Corporate Author : DEFENCE SCIENCE AND TECHNOLOGY ORGANISATION EDINBURGH (AUSTRALIA) COMMAND CONTROL COMMUNICATIONS AND INTELLIGENCE DIV
Personal Author(s) : Parsons, Kathryn ; McCormac, Agata ; Butavicius, Marcus
Report Date : Apr 2009
Pagination or Media Count : 62
Abstract : There is a distinct lack of tools that provide a comprehensive measure of the similarity between corpora. Finding similar corpora is necessary for the design of certain user studies investigating text processing. It is also useful for ensuring comparability between studies on document analysis conducted across classified and unclassified domains. In this study, human judgements of corpora similarity were obtained as a gold standard. These were then compared to the values provided by Kilgarriff's (2001) chi-square (X2) statistic. The findings indicated a high level of agreement between the participants, with 77% shared variance in overall similarity judgements.

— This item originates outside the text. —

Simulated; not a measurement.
{"formula": "Ba2Si5N8", "space_group": "Pmn2_1", "property": "elastic stiffness", "method": {"name": "r²SCAN, from the stresses under strains of about 1% with the atoms relaxed, at 0 K", "program": "dft", "known_error": "In our tests of r²SCAN on semiconductors and insulators without moments, the bulk modulus was typically 6% from the measured one (167 crystals), and the shear modulus 4%, mostly too high (57)."}, "notes": ["The constants are the independent ones, in Voigt's notation, with x along a and y in the plane of a and b.", "The first three moduli are a polycrystal's, as Hill's means of Reuss's and Voigt's bounds, and they give the sound speeds and the Debye temperature. The hydrostatic bulk modulus is a single crystal's, in the limit of zero pressure. The minimum conductivity is Cahill's estimate of what vibrations alone would carry in the same solid fully disordered, at high temperature, and isn't the crystal's.", "An elastically stable crystal can still have unstable vibrations.", "The remaining notes are on the crystal's structure and ground state.", "The gap in r²SCAN is typically 20 to 30% too narrow, by our tests."], "structure": {"cell": {"a": 5.784, "b": 6.968, "c": 9.387}, "sites": [["Ba", "2a", 0, 0.1201, 0], ["Ba", "2a", 0, 0.1442, 0.3676], ["Si", "2a", 0, 0.5804, 0.9072], ["Si", "2a", 0, 0.6001, 0.4712], ["Si", "2a", 0, 0.9475, 0.6903], ["Si", "4b", 0.2493, 0.6639, 0.1887], ["N", "2a", 0, 0.4235, 0.6031], ["N", "2a", 0, 0.5818, 0.0973], ["N", "2a", 0, 0.8014, 0.8386], ["N", "2a", 0, 0.8242, 0.5327], ["N", "4b", 0.2383, 0.0947, 0.6982], ["N", "4b", 0.2469, 0.554, 0.3611]], "relaxed_in": "r²SCAN", "starting_structure": "a calculated one from the Materials Project"}, "values": {"bulk_modulus_GPa": 174, "shear_modulus_GPa": 109, "young_modulus_GPa": 270, "poisson_ratio": 0.24, "elastically_stable": true, "elastic_constants_GPa": {"C11": 363, "C12": 76.4, "C13": 80.6, "C22": 322, "C23": 124, "C33": 317, "C44": 113, "C55": 105, "C66": 91.6}, "density_g_per_cm3": 4.63, "hydrostatic_bulk_modulus_GPa": 174, "bulk_modulus_bounds_GPa": [174, 174], "shear_modulus_bounds_GPa": [108, 110], "universal_anisotropy_index": 0.12, "bulk_over_shear_modulus": 1.6, "young_moduli_along_x_y_z_GPa": [335, 268, 262], "linear_compressibilities_along_x_y_z_per_TPa": [1.93, 1.91, 1.92], "longitudinal_sound_speed_km_per_s": 8.3, "transverse_sound_speed_km_per_s": 4.85, "mean_sound_speed_km_per_s": 5.38, "debye_temperature_K": 688, "minimum_lattice_thermal_conductivity_W_per_m_K": 1.8}, "ground_state": {"method": "r²SCAN", "program": "dft", "energy_above_hull_meV_per_atom": 0, "magnetic_order": "none"}, "run_times": {"this_property": ["r²SCAN relaxation in a fixed cell for the elastic constants, 7 runs (30 atoms, 48 k-points): from 16 s to 46 s (both of those: 5 steps) on 16 vCPUs (AMD EPYC), summing to 3.2 min."]}}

The results of the X2 measure also correlated well with the human results, with a correlation of approximately 0.66. Although there are complexities associated with the X2 technique that need to be examined in further research, this study provides extremely promising results, suggesting that a statistical technique could provide results that are comparable to human judgements.
Descriptors : *INFORMATION RETRIEVAL , PERFORMANCE(HUMAN) , COMPARISON , TEXT PROCESSING , STATISTICAL ANALYSIS , AUSTRALIA , JUDGEMENT(PSYCHOLOGY) , ALGORITHMS
Subject Categories : Information Science
Distribution Statement : APPROVED FOR PUBLIC RELEASE